Activity: From the pub quiz newsletter, list every place the writer names along the solo running routes in Boston.

[[ Extract open ]]

The Vivid and Perpetual Exhibits Edition of the de Vere’s Irish Pub Pub Quiz Newsletter

Dear Friends of the Pub Quiz,

 

Happy Patriots’ Day! When I was a Bostonian, I relished having a Monday off in late April. My friends and I would either watch the Boston Marathon runners go by from one of our dormrooms, or head out to the sideline of the race to cheer on the finishers. I have heard that the cheering was particularly loud this year. I suspect that if I were running the race this time, I still would not have crossed the finish line as this newsletter goes to print.

 

I probably should have joined a running group when I lived in Boston, for I would have benefited from the inspiration provided by regular runners. As the Stoic philosopher Epictetus said, “The key is to keep company only with people who uplift you, whose presence calls forth your best.” I tended to run solo: along and across the Charles River to Cambridge, home to the great bookstores; along Commonwealth Avenue and then Newberry Street to end up at the Boston Common and Gardens which I had once learned about in childhood picture books; and sometimes out in some randomly chosen direction through neighborhoods that I sometimes revisit in my dreams. Alan Sillitoe explored this sort of determination to cover ground as a solo runner in his most famous book, The Loneliness of the Long-Distance Runner. He wrote: “You should think about nobody and go your own way, not on a course marked out for you by people holding mugs of water and bottles of iodine in case you fall and cut yourself so that they can pick you up – even if you want to stay where you are – and get you moving again.”

 

In Davis, of course, most of us bicycle instead of run, and we most often bike for transportation rather than for freedom-seeking exercise. I wonder to what extent the City of Davis took a hit during the aftermath of Lance Armstrong’s duplicity, his betrayal of all those who cheered him on. Had he been a legitimate champion, our US Bicycling Hall of Fame would have had Armstrong appearing in vivid and perpetual exhibits, much like those Smithsonian Institution exhibits devoted to Captain America in the most recent Marvel film. By contrast, Armstrong’s accomplishments are obscured by the largest possible asterisk.

 

Willy Nelson recently came to Davis to perform at the Mondavi Center, causing some Davisites to revive the apocryphal remark supposedly shared by Nelson when the Armstrong scandal broke: “I think it is just terrible and disgusting how everyone has treated Lance Armstrong, especially after what he achieved, winning seven Tour de France races while on drugs. When I was on drugs, I couldn’t even find my bike.” Willie and Lance were friends, so who knows if the musician really said such a thing. Either way, the story is worth a chuckle. I just hope that however you venture to de Vere’s Irish Pub this evening, you will do so safely.

[[ Extract closed ]]
[[ The data open ]]

Calculated properties

GW (G0W0@PBE) gives ScGaAl2O6 (P-3m1) (+3% uniaxial strain along [0001], other dimensions held) a calculated minimum direct band gap of 5.251 eV.

r2SCAN meta-GGA predicts that W2Ru5Cu (Amm2) has a V/N of 13.8 A^3/atom.

r2SCAN meta-GGA predicts that ScCoTiSi2 (C2/m) has a D(E) averaged from about 0.2 eV below to about 0.2 eV above EF of 0.535 states/eV per atom.

HSE06 hybrid DFT predicts that Ta4IrMg3 (Pmmm) (on the lattice of Ta4IrZn3) has a calculated band gap of 0.00 eV.

PET-OMAD-S+D3(BJ) (machine-learned potential) predicts that Ca2Al2Te5 (P-3m1) (-0.8% biaxial strain in the (0001) plane) has an energy relative to the unstrained structure of 0.796 meV per atom and an average in-plane stress (tensile positive) of -0.518 GPa.

r2SCAN meta-GGA predicts that Ba6SSe3Te2 (C2/m) has a harmonic mean of the directional hole effective masses of 0.520 m_e.

HSE06 hybrid DFT predicts that Fe2Pt7 (Fmmm) has a ΔHf of -0.41 eV per atom.

DFT-LDA predicts that FeCo2Ni2 (R3m) (+1.5% biaxial strain in the (0001) plane) has a magnetic moment per atom of 1.30 Bohr magnetons per atom.

DFT (PBEsol) gives TiFe2In (P4/mmm) an isotropic aggregate VP of 5.915 km/s, a shear sound speed (polycrystalline) of 3.264 km/s and a θD from the mean sound velocity of 454.6 K.

HSE06 hybrid DFT predicts that molybdenum digermanide (P6_222) (+0.75% biaxial strain in the (0001) plane) has a V/N of 15.0 A^3/atom. Experimentally, unstrained MoGe2 (Pnma) has a volume of 15.65 Å³/atom (diffraction).

HSE06 hybrid DFT predicts that LaCu4Sn2 (I4/mcm) has a B0 of 91 GPa.

RPA@r2SCAN gives TiAgCuAl (F-43m) a ΔHf of -0.14 eV per atom.

revTPSS gives SnGeSe4 (C2/m) (remark: doubtful: it includes the strain energy of another functional's geometry) a ΔHf of -0.28 eV per atom.

HSE06 hybrid DFT gives Sr5B3O9F (Cm) a calculated minimum direct band gap of 5.537 eV.

HSE06+BSE gives C2H8FN4O4P (Cc) a binding energy of the lowest zero-momentum exciton of 3.004 eV, an EX (lowest bright state) of 4.808 eV and a refractive index at λ = 589 nm from the Bethe–Salpeter equation of 1.696.

r2SCAN meta-GGA gives Na2CdSiSe4 (I-42m) an electron effective mass m* of 0.22 m_e.

SevenNet-l3i5 (machine-learned potential) predicts that mercury(I) fluoride (F-43m) (remark: doubtful: it includes the strain energy of another functional's geometry) has a ΔHf of -0.89 eV per atom. In the lab, Hg2F2 (I4/mmm) shows a formation enthalpy of -485 kJ/mol (298 K).

DFT-LDA predicts that CdI2-type titanium ditelluride (+1% uniaxial strain along [11-20]) has a D(E) averaged from about 0.2 eV below to about 0.2 eV above EF of 0.483 states/eV per atom, an avg. Fermi velocity vF of 4.538 10⁵ m/s, an energy relative to the unstrained structure of 0.477 meV per atom and a uniaxial stress (tension positive) of 0.801 GPa.

WC predicts that Ti5Cr (Cmmm) (+4.5% shear strain between [001] and [010]) has a D(E) averaged from about 0.2 eV below to about 0.2 eV above EF of 1.296 states/eV per atom.

r2SCAN meta-GGA gives sodium manganese dioxide (P2/c) a magnetic moment per atom of 0.00 Bohr magnetons per atom.

r2SCAN meta-GGA predicts that MnAsSiO (Pmma) (remark: not the ground state; doubtful: it relaxed to a cell whose proportions differ from the given one's by over 8%) has a D(E) averaged from about 0.2 eV below to about 0.2 eV above EF of 0.252 states/eV per atom, a spin polarization ratio near the Fermi energy of 10.42 % and a largest atomic spin magnetic moment of 4.176 Bohr magnetons.

r2SCAN meta-GGA predicts that Cs2CaZn2S4 (C2/m) (-1% uniaxial strain along [010]) has a V/N of 26.6 A^3/atom.

HSE06+BSE gives Cs2NaSbO4 (I-4) a binding energy of the lowest zero-momentum exciton of 1.425 eV, an EX (lowest bright state) of 3.721 eV and a refractive index at λ = 589 nm from the Bethe–Salpeter equation of 1.842.

DFT (PBEsol) predicts that ScHfCoZn (P4mm) (no spin) has a D(E) averaged from about 0.4 eV below to about 0.4 eV above EF of 0.776 states/eV per atom and a total energy with respect to the ferromagnetically initialised solution of 3.92 meV per Co atom.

DFT results

With r²SCAN, we obtain for a neutral Sn monovacancy in trigonal Sr3PtIn3Sn2 (P31m, No. 157) (27-atom cell) a density of states within about 0.4 eV of the Fermi level of 0.406 states/eV per atom.

With HSE06, we obtain for the (11-20) facet of rhombohedral lithium antimonate (R-3c, No. 167) (10.4 Å film) an electron affinity of 5.7 eV.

Simulation summary

According to r²SCAN, the 13 non-hydroxyl O atoms (those within 4 Å of the defect) at interstitial H (charge -1; as a hydroxyl; nearest metals Zn at 2.5 Å, Zn at 2.6 Å, In at 2.6 Å, In at 2.8 Å and Ga at 2.9 Å) in InGaZnO₄ in the amorphous phase (remark: not checked against measurements; a learned potential made the glass; metals trap two of the electrons, and in HSE06 such forms are almost never as stable as charge +1; includes a lasting rearrangement of the glass; without the cell's charged background, about 0.2 eV higher per unit of positive charge) has a mean initial-state O 1s core-level shift (CLS) in binding energy vs. the same atoms without the defect of -0.19 eV.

DFT results

1. aqueous [Cd(C6H4O2)(H2O)3] complex, distorted square pyramidal, singlet, ligand bound by 2 phenolic O; ligand, in any protonation state: catecholate: B3LYP-D4/C-PCM with no outer waters shortest bond length from Cd to the ligand's phenolic O 2.197 Å, longest bond length from Cd to the ligand's phenolic O 2.202 Å, length of the shortest Cd–OH₂ bond 2.345 Å, length of the longest cadmium–water bond 2.355 Å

[[ The data closed ]]

Expected output:
- The Charles River
- Cambridge
- Commonwealth Avenue
- Newberry Street
- The Boston Common and Gardens